Saturday, February 20, 2010

Mata Ortiz pottery at Cabot's Pueblo Museum

Well we went over to the museum that was built by Cabot Yerxa, an early settler in this Desert Hot Springs area. When he came here at first, he had no water on his property, and had to go 14 miles in a return trip to get water. As he only had his mule Merry Christmas as transportation, it must have been quite a trip.

Then the natives told him there was water on his land, so he dug, and first he got scalding hot somewhat smelly water, then he dug again nearby and got pure artesian clean cool water, or so went the story the guide told us.

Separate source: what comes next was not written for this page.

First-principles data

* cubic yttrium(III) oxide (No. 206), Cu substitutional on Y (CuY), lattice site of multiplicity 8 and Wyckoff letter a, bonded to 6 O, bond lengths averaging 2.28 Å: HSE06 hybrid DFT (remark: the carriers may be the host's own; a charge may not be stable; this method missed its lab check) highest stable charge 2 e
* a-InGaZnO₄ (low density, 5.53 g/cc), Ga atom (bonded to 5 O; 3.36 Å from the defect) at interstitial H (charge -1; as H on metal; nearest metals Zn at 1.6 Å, Zn at 2.0 Å, Zn at 2.6 Å, Ga at 3.1 Å and Ga at 3.2 Å): r2SCAN meta-GGA (remark: such values missed their lab check; a learned potential made the glass; usually not the lowest form at this charge) quadrupole coupling C_Q of ⁷¹Ga 20.7 MHz, field-gradient asymmetry η 0.58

We toured the weird house that he built with largely reclaimed materials, he was very innovative, but it is still a bit of an unattractive heap. He used adobe bricks, with the refinement of added cement to the mix to make his bricks more waterproof. He was trained at Julienne School of Arts in Paris in the early 1900s. Some of his art was wonderful indeed. He appears to have been a bit of a Renaissance man, very self sufficient. His parents were traders, running trading posts throughout the United States. Most of the doors were very narrow, he must have been about 5 foot 7, but his wife was under 5 feet, so not necessary to have huge doorways.

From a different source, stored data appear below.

According to rev-vdW-DF2, cyclo[CH(O)CHCH₂CHCHCH]_ad + O_ad → cyclo[CCH(O)CHCH₂CHCH]_ad + OH_ad on the (211) surface of Ir has a C-H bond length in the transition state (breaking bond) of 1.48 angstrom, a length of the forming H-O bond in the transition state of 1.14 angstrom, an abs(ν_imag) at the TS, rigid slab of 1059 1/cm, a net QTAIM charge on the adsorbate in the transition state of -1.07 e and a zero-point vibrational energy correction to the forward reaction barrier of -0.16 eV.
According to ωB97M-V//ωB97X-D3(BJ), the gas-phase ion-pair formation e⁻ + NbH → Nb⁺ + H⁻ + e⁻ (remark: not checked against measurements; an atom's spin-orbit lowering may be too small) has a minimum energy thermochemically required for the reaction at 0 K of 8.49 eV.
At the r²SCAN+rVV10 level, one Fe atom on free-standing monolayer h-BN with a single B vacancy (where it lands, in a periodic sheet of 71 atoms) shows an energy of the highest occupied state referenced to the atom-side vacuum level of -5.14 eV and a bottom empty electronic level, measured from the vacuum level on the side where the atom sits of -3.52 eV.
According to HSE06 ΔSCF on r²SCAN+rVV10 geometries, a C atom (bonded to 3 C and Zr; one of 2 alike) of gaseous methoxo(methyl)bis(methylcyclopentadienyl)zirconium (Zr(MeCp)2Me(OMe)) (isolated gas-phase molecule) (remark: its lab check passed, but lacked some of these elements) has a binding energy E_b of the carbon 1s level with respect to the vacuum level on a scale anchored to one measured peak of 290.03 eV and a ΔE_B(C 1s) relative to C bound to 4 H in CH₄(g) of -0.81 eV.
At the HSE06 on r²SCAN geometries level, an O atom (neighbours Zn at 1.94 Å (which has 4 O), Ga at 1.94 Å (5 O), Zn at 1.95 Å (3 O), Zn at 2.04 Å (5 O); 4.56 Å from the defect) at an O vacancy holding one H (charge 0; as H on metal; the missing O was bonded to 1 Ga and 2 Zn; nearest metals Ga at 1.6 Å, Zn at 2.1 Å, Zn at 2.9 Å, Zn at 3.1 Å and Zn at 3.5 Å) in gallium zinc oxide (amorphous, 1 Ga per 5 Zn) (remark: not checked against measurements; a learned potential made the glass; this form is never the stable one in HSE06) shows a contact hyperfine parameter for O-17 of -25.5 MHz, a ¹⁷O hyperfine principal value (smallest in magnitude) of -16.9 MHz, an intermediate-magnitude principal value of the ¹⁷O hyperfine tensor of -17.2 MHz and an oxygen-17 principal hyperfine parameter A of largest magnitude of -42.6 MHz.
At the r²SCAN+rVV10 level, Sc single atom on freestanding graphene with a V_6 hole (one C6 ring removed) edged by 6 substitutional O atoms (at its adsorption site) (remark: this method missed its lab check) shows a normal distance to the central plane of the 2D layer of 0.00 angstrom.
At the ωB97M-V//ωB97X-D3(BJ) level, the gas-phase reaction As(NCO)₃⁻ → As(NCO)₂⁻ + NCO (remark: not checked against measurements) shows an energy change on dissociation at 0 K of 2.96 eV.
According to ωB97M-V//ωB97X-D3(BJ), the dissociation of CoCl₃⁻ into CoCl₂⁻ and Cl in the gas phase (remark: not checked against measurements) has an energy change on dissociation at 0 K of 3.70 eV.
At the optB88-vdW//rev-vdW-DF2 level, the reaction Ni(iPr-amd)2(g) + 2 SiH4(g) → NiSi2(s) + 2 CH3CH(CH3)NCCH2(g) + 2 CH3CN(g) + C2H2(g) + 8 H2(g) (iPr-amd: N,N'-diisopropylacetamidinate) (remark: this method missed its lab check, putting depositions too far uphill) shows a ZPE-uncorrected reaction energy (electronic energies only) of 7.40 eV, a ΔG_rxn (200 °C, each gas at 1 bar) of -0.89 eV, a ΔG_rxn (300 °C, each gas at 1 bar) of -2.33 eV and a ΔG_rxn (400 °C, each gas at 1 bar) of -3.78 eV.
According to RPBE//rev-vdW-DF2, NO adlayer on the Ni(111) surface (cell cross-section 0.85 nm^2) (remark: not checked against measurements) has a ΔE_ads per adsorbate (mean, 1.2 nm^-2, negative = exothermic) of -1.96 eV, a ΔE_ads per adsorbate (mean, 4.7 nm^-2, negative = exothermic) of -1.93 eV, a ΔE_ads per adsorbate (mean, 7.1 nm^-2, negative = exothermic) of -1.88 eV, a ΔE_ads per adsorbate (mean, 9.4 nm^-2, negative = exothermic) of -1.82 eV, a ΔE_ads per adsorbate (mean, 11.8 nm^-2, negative = exothermic) of -1.55 eV and a ΔE_ads per adsorbate (mean, 13.0 nm^-2, negative = exothermic) of -1.38 eV.
At the TASK on r²SCAN geometries level, InGaZnO4 (R3m) with Al on 4% of the Ga sites (4.9×10²⁰ cm⁻³) (crystal with Ga and Zn in separate layers, periodic array of neutral dopants, at the undoped r2SCAN lattice, no spin-orbit coupling) (remark: not checked against measurements) shows a number of free carriers per dopant atom in the host bands of 0.00.
At the r²SCAN+rVV10//rev-vdW-DF2 level, Al(N(CH₃)₂)2F adsorbed on a (110)-oriented, aluminum-terminated Al₃Ta substrate (remark: the same calculation in rev-vdW-DF2 missed its lab check) shows an E_ad (negative = bound) of -3.37 eV and a reaction energy of formation from solid aluminum and the gases CH₄, NH₃, HF and H₂ of -0.93 eV.
At the DFT-PBEsol level, the [1-12] step on the (110) surface of Cu (Fm-3m) (unreconstructed monatomic step, vicinal (7 5 -1) surface, terrace width 6.2 Å, averaged over Cu atoms with coordination number 11 (cutoff 3.03 Å)) shows an outward relaxation perpendicular to the vicinal surface relative to the bulk-terminated position of 0.06 angstrom, an average relative bond-length change Δd/d_bulk of -0.3 % and an ε_d − E_F (occupied states only) of -2.82 eV.
According to r²SCAN+rVV10 on rescaled rev-vdW-DF2 geometries, a single substitutional Ta impurity in the surface plane of Rh(111) (remark: the same calculation in rev-vdW-DF2 missed its lab check on pure metals; the slab may have a lower magnetic state) has a substitution energy E_sub (Ta on the Rh site, elemental solid reference states) of -1.91 eV and an impurity segregation energy, E(this site) − E(same site type 4.3 Å deep) of 0.28 eV.
At the r²SCAN+rVV10 with HSE06 band edges level, an interstitial argon atom (Arᵢ) in tungstenite (WS₂) (P6₃/mmc) (remark: a lower state may be missing) shows a single stable charge state of the dopant of 0.00 e.
According to rev-vdW-DF2, the transfer of one hydrogen atom from CH₃CH₂OH* to the surface, leaving CH₃CH₂O*, on Ru(0001) initially covered with 1.9 Cp rings/nm² (cell cross-section 1.59 nm^2) (remark: not checked against measurements) has a reaction energy relative to isolated adsorbed species, without coadsorbate interactions of -0.68 eV.
At the DFT (r2SCAN) level, GaAs (F-43m) (biaxial tension, ε_xx = ε_yy, σ_zz = 0, z ⊥ (100)) shows a minimum phonon frequency over q-points commensurate with a small supercell at a biaxial strain of 18% (excluding acoustic modes at Γ, imaginary given as negative) of 1.77 THz.
According to hybrid DFT (HSE06), a titanium dopant on a hafnium site (TiHf) in o-HfO₂ (Pca2₁) (total magnetization (μB): 1 for q = -1, 2 for q = -2) (remark: such values missed their lab check) has an E(q = -1, R_eq of q = -2) − E(q = -1, R_eq of q = -1) of 0.96 eV, a Huang–Rhys factor S for relaxation in charge state -1 from the geometry of charge state -2 of 16, a 1D effective phonon energy ħΩ, charge -1, -1/-2 CCD of 53 meV, an E(q = -2, R_eq of q = -1) − E(q = -2, R_eq of q = -2) of 0.89 eV, a Huang–Rhys factor S for relaxation in charge state -2 from the geometry of charge state -1 of 16 and a 1D effective phonon energy ħΩ, charge -2, -1/-2 CCD of 50 meV.
According to r²SCAN + harmonic transition-state theory, Hᵢ migration in NiSi (Pnma) (over-barrier hopping only, along [010], where diffusion is fastest) (remark: not checked against measurements) has a common logarithm of the diffusion constant in m² s⁻¹ at 100 °C of -10.4, a common logarithm of the diffusion constant in m² s⁻¹ at 400 °C of -8.4, a common logarithm of the diffusion constant in m² s⁻¹ at 800 °C of -7.5, an apparent activation energy of the diffusion coefficient at 400 °C of 0.32 eV and a log₁₀[D₀/(m² s⁻¹)] at 400 °C of -6.0.
According to r²SCAN + Boltzmann transport with a constant mean free path, PtHg (P4/mmm) (r2SCAN-relaxed structure) (remark: this method missed its lab check; the mean Hall coefficient's sign depends on the scattering that is assumed; the bands' parts of the mean Hall coefficient nearly cancel, so unequal scattering could change even its sign) has an ordinary R_H at 295 K (H ∥ a, low-field limit, negative if electron-like) of -0.441 ×10⁻¹⁰ m³/C, an ordinary Hall coefficient R_0 in the low-field limit (T = 295 K, H ∥ c, negative for electrons) of 2.60 ×10⁻¹⁰ m³/C and a 295 K ordinary Hall coeff. (low field, avg. over directions, − for electrons, + for holes) of 0.574 ×10⁻¹⁰ m³/C.
At the rev-vdW-DF2 level, NH₃ adsorbed on the bare (110) facet of W (0.88 intact molecules per nm²) (remark: the same calculation in r2SCAN+rVV10 missed its lab check) shows an energy of adsorption, negative when adsorption is favorable of -1.22 eV.
According to harmonic transition-state theory on RPBE//rev-vdW-DF2, the reaction cyclo[CH2CH2CH2CHCHCH]* → chd* + H* on Ru/Si-terminated CsCl-type RuSi(110) (chd: 1,3-cyclohexadiene) has a log10 of the forward rate constant in s⁻¹ at 200 °C of 4.5, a log10 of the forward rate constant in s⁻¹ at 300 °C of 6.0, a log10 of the forward rate constant in s⁻¹ at 400 °C of 7.0 and a base-10 logarithm of the per-site reverse rate constant in s⁻¹ at 300 °C and unit coverages of 6.1.
At the DD-PBE0 on r²SCAN geometries level, an extra Ir atom in amorphous Al2O3 (charge +3, Fermi level at mid-gap, mean over cells' lowest sites) (remark: not checked against measurements; a learned potential made the glass; the glass settled further in some cells) shows a dissolution energy with respect to a free Ir atom of -1.87 eV.
According to optB88-vdW//rev-vdW-DF2, loss of one I atom from adsorbed AlI₃ to the surface, forming AlI₂* and I*, on Al-terminated Al₃Ti(110) (remark: this method puts whole depositions too far uphill) has a reaction energy relative to isolated adsorbed species, without coadsorbate interactions of -0.04 eV.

There were a group of potters there from Mata Ortiz, and one man was painting his pot, and then he fired it by putting it under a big clay pot, and building up the fire around the edges of the bigger pot. Gradually he piled pieces of wood all around the big clay pot, and let it burn for about an hour. Once he took away the burning material, he removed the big pot, and there was his beautifully fired, carved and painted pot. It was just wonderful, luckily some man in the audience bought it. There were hundreds of pots, all different.

There was a lady from Tucson who did a lot of translating for the potters, apparently the village had been potters for hundreds of years, but the tradition was nearly lost, and then it was kind of rediscovered, until now it is again a thriving village full of very skilled artisans, there are about 450 people who now make their living from pottery.

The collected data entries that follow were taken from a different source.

DFT-LDA run on beta-InSe [P63/mmc, #194], Sb replacing Se (Sb_{Se}), site fraction 1/16 (remark: doubtful: the moment doesn't fit the electron count, so bands are partly filled on this k-mesh) finished: total magnetization of the cell = 0.556 μB, max. atomic spin moment ms = 0.050 μB
DFT (PBEsol) run on InAl2P3 [Imm2], neutral P vacancy (next to 2 Al and 2 In), 30-atom cell (remark: doubtful) finished: total magnetization of the cell = 0.998 μB
DFT (PBEsol) run on K2NiO2 [I4/mmm, #139], H replacing O (H_{O}), (001)-oriented, in-plane biaxial strain of -1%, 1 of 10 sites doped finished: total magnetization of the cell = 9 μB, max. atomic spin moment ms = 1.189 μB
PBE+D3(BJ) run on Cu2AlGaS4 [P-3m1, #164], neutral F at an interstitial site (F_{i}), 32-atom host supercell finished: total magnetization of the cell = 1 μB, max. atomic spin moment ms = 0.198 μB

Calculated properties

* trigonal HfSn₃S₃Se₅ (space group P3m1, trigonal), point defect Cl_S (site 3 of 3), 1 of 9 replaced: HSE06+D3(BJ) calculated widest gap near the Fermi level 0.656 eV, calculated gap between filled and empty levels 0.000 eV
* cubic TiRuAl₂ (space group F-43m, cubic), neutral point defect Ru_Al (next to 4 Al and 4 Ru), 32-site supercell, all Δμ = 0 relative to the elemental phases: DFT (r2SCAN) defect formation energy 2.30 eV
* hexagonal plutonium(III) chloride (space group P6₃/m, hexagonal), (0001) slab, film thickness 8.3 Å: LDA+U net moment 1.25 μB per atom
* rhombohedral LaAg₈Te₆ (space group R-3, rhombohedral): MACE-MPA-0 (machine-learned potential) volume 28.9 Å³ per atom
* tetragonal AuAg₃ (space group I4/mmm, tetragonal), neutral point defect V_Ag (site 1 of 2), 32-atom host supercell: DFT (r2SCAN) mean outward shift of the defect site's first shell of neighbours -0.041 Å, largest shift of a host atom 0.056 Å
* monoclinic InAl₇P₂As₆ (space group Pm, monoclinic): DSH calculated widest gap near the Fermi level 2.228 eV, calculated gap between filled and empty levels 2.228 eV
* monoclinic BeTlBr₃ (space group C2/m, monoclinic), (001) slab, film thickness 21.7 Å: DFT (PBEsol) surface energy 0.03 J/m²
* orthorhombic Na₂PbI₄ (space group Cmmm, orthorhombic): HSE12s calculated widest gap near the Fermi level 3.539 eV, calculated gap between filled and empty levels 3.539 eV, shear modulus (Hill average) 6.21 GPa, Young's modulus (Hill average) 15.55 GPa, Poisson's ratio (Hill average) 0.253
* tetragonal TiNbMoGa (space group P4mm, tetragonal), neutral point defect Nb_Ti, 32-atom host supercell: DFT (r2SCAN) density of states within about 0.4 eV of the Fermi level 0.480 states/eV per atom
* monoclinic Nb₃W₄Mo₄ (space group C2/m, monoclinic), (100) slab, film thickness 14.3 Å: DFT (r2SCAN) surface energy 3.64 J/m²
* monoclinic Ba₄AgGe (space group C2/c, monoclinic), neutral point defect Cᵢ, 24-site supercell, all Δμ = 0 relative to the elemental phases: AM05 (remark: doubtful: it includes the strain energy of another functional's geometry) defect formation energy 1.48 eV
* orthorhombic mercury(II) sulfide (space group Pmmn, orthorhombic): SCAN+rVV10 (remark: doubtful: it includes the strain energy of another functional's geometry) energy of formation -0.11 eV per atom [observed: HgS (P3121): formation enthalpy = -58.2 kJ/mol (298 K, red form)]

It is very fine work, some of the colors are blacks, reds and off whites, many of the pots are very unusual looking, and very detailed, not crude at all. We really enjoyed seeing their work, and a lot of it was for sale in the museum store. What a wonderful opportunity to see what they were doing.

Apparently a whole new jewellry industry has also been developed as an offshoot of the rejected pots that break. The pottery shards are trimmed down, and enclosed by silver, to make very attractive jewellry. Another ingenious use of the by products of the pottery production.